登录查看更多内容

Coding Challenge #3

John Crickett

Helping you become a better software engineer by building real-world applications.

发布日期: 2023年4月1日

This challenge is to build your own command like tool to compress text files. This is a challenge I first did in 1998 when my employer didn’t have much work for me to do between projects so suggested I pick a skill and polish it.

I picked C and decided to implement a few of the data structures and algorithms from my university course again in C (we did Pascal on the course). At the same time I wanted to start factoring in some of the ‘mechanical sympathy’ that I’d been reading about in Michael Abrash's excellent Graphics Programming Black Book.
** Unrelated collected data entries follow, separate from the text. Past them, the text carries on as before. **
{"compound": "intermetallic FePt3", "space_group": "P6_3/mmc, #194", "system": "(10-11) surface plane, 9.7 Å film", "method": "PBEsol+DMFT", "largest local d moment surviving at long times in the paramagnet [Bohr magnetons]": 2.985, "largest instantaneous d-electron local moment [Bohr magnetons]": 3.099}
{"compound": "intermetallic RuFeAl2", "space_group": "Fm-3m, #225", "system": "(110) surface plane, 8.3 Å film", "method": "PBEsol+DMFT", "largest local d moment surviving at long times in the paramagnet [Bohr magnetons]": 2.157, "largest instantaneous d-electron local moment [Bohr magnetons]": 2.457}
{"compound": "Cu2MnSiSe4", "space_group": "I-42m, #121", "system": "neutral interstitial Li atom, 32-atom cell", "method": "PBEsol+DMFT", "largest local d moment surviving at long times in the paramagnet [Bohr magnetons]": 4.790, "largest instantaneous d-electron local moment [Bohr magnetons]": 4.813}
{"compound": "BaWFeP2", "space_group": "I-4m2", "system": "(100) surface, 3.8 Å film", "method": "PBEsol+DMFT", "largest local d moment surviving at long times in the paramagnet [Bohr magnetons]": 1.968, "largest instantaneous d-electron local moment [Bohr magnetons]": 2.322}
{"compound": "NbMnAs (niobium manganese arsenide)", "space_group": "P-62m, #189", "method": "PBEsol+DMFT", "remark": "not the ground state", "largest local d moment surviving at long times in the paramagnet [Bohr magnetons]": 2.209, "largest instantaneous d-electron local moment [Bohr magnetons]": 2.788}
{"compound": "intermetallic ScFe6Sn6", "space_group": "P6/mmm, #191", "system": "substitutional Zn impurity at the Sn site (site 3 of 3), 1 in 18", "method": "PBEsol+DMFT", "largest local d moment surviving at long times in the paramagnet [Bohr magnetons]": 1.549, "largest instantaneous d-electron local moment [Bohr magnetons]": 2.183}
{"compound": "intermetallic FeCoGa2", "space_group": "P4/mmm, #123", "system": "neutral Fe vacancy, 32-atom cell", "method": "PBEsol+DMFT", "largest local d moment surviving at long times in the paramagnet [Bohr magnetons]": 0.974, "largest instantaneous d-electron local moment [Bohr magnetons]": 1.909}
{"compound": "intermetallic TiMnRh2", "space_group": "P4/mmm, #123", "system": "substitutional Ni impurity at the Mn site, 1 in 8", "method": "PBEsol+DMFT", "largest local d moment surviving at long times in the paramagnet [Bohr magnetons]": 4.055, "largest instantaneous d-electron local moment [Bohr magnetons]": 4.141}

Despite the name the book covers a lot more than just graphics programming - it really digs into understanding the architecture of a computer and how that has an impact on the performance of your code. For example when I re-wrote of part the compression tool that this challenge is about to take into account the hard disk buffer size (back before SSDs) the performance on a one megabyte file jumped 100x!

These days the equivalent would be understand the cache hierarchies in a modern CPU and how programming with an awareness of them can radically change the performance of your code. Scott Meyers did great talk that digs into this. You can find the slides on his website here.

The Challenge - Building A Huffman Encoder/Decoder

In the early 1950s David Huffman developed an algorithm to find the optimal prefix code that can be used for lossless data compression.

Given there is usually an unequal distribution of character occurrences in text this can then be used to compress data by giving the most commonly occurring characters the shortest prefix.

For example if we have the string aaabbc, it would normally take up 6 bytes, but if we assign each character a variable length code, with the most frequently occurring character has the shortest code we might give them the following codes:

a: 1
b: 01
c: 10

and we could reduce the string aaabbc (six bytes) to 111010110 (nine bits). It’s not quite that simple though as we need to ensure that the codes are prefix-free, that is the bit string representing one character is not a prefix of a bit string representing another.

These prefix-free codes are generated by creating a binary tree. Before we get into that let’s consider the steps involved in compression using Huffman Codes:

Read the text and determine the frequency of each character occurring.
Build the binary tree from the frequencies.
Generate the prefix-code table from the tree.
Encode the text using the code table.
Encode the tree - we’ll need to include this in the output file so we can decode it.
Write the encoded tree and text to an output field

Step Zero

In most (Fortran and COLBOL are exceptions) programming languages we index arrays from the element zero onwards because arrays are represented as a pointer to the beginning and an offset from that beginning - i.e. if you’re familiar with C then array[index] is equivalent to *(array + index).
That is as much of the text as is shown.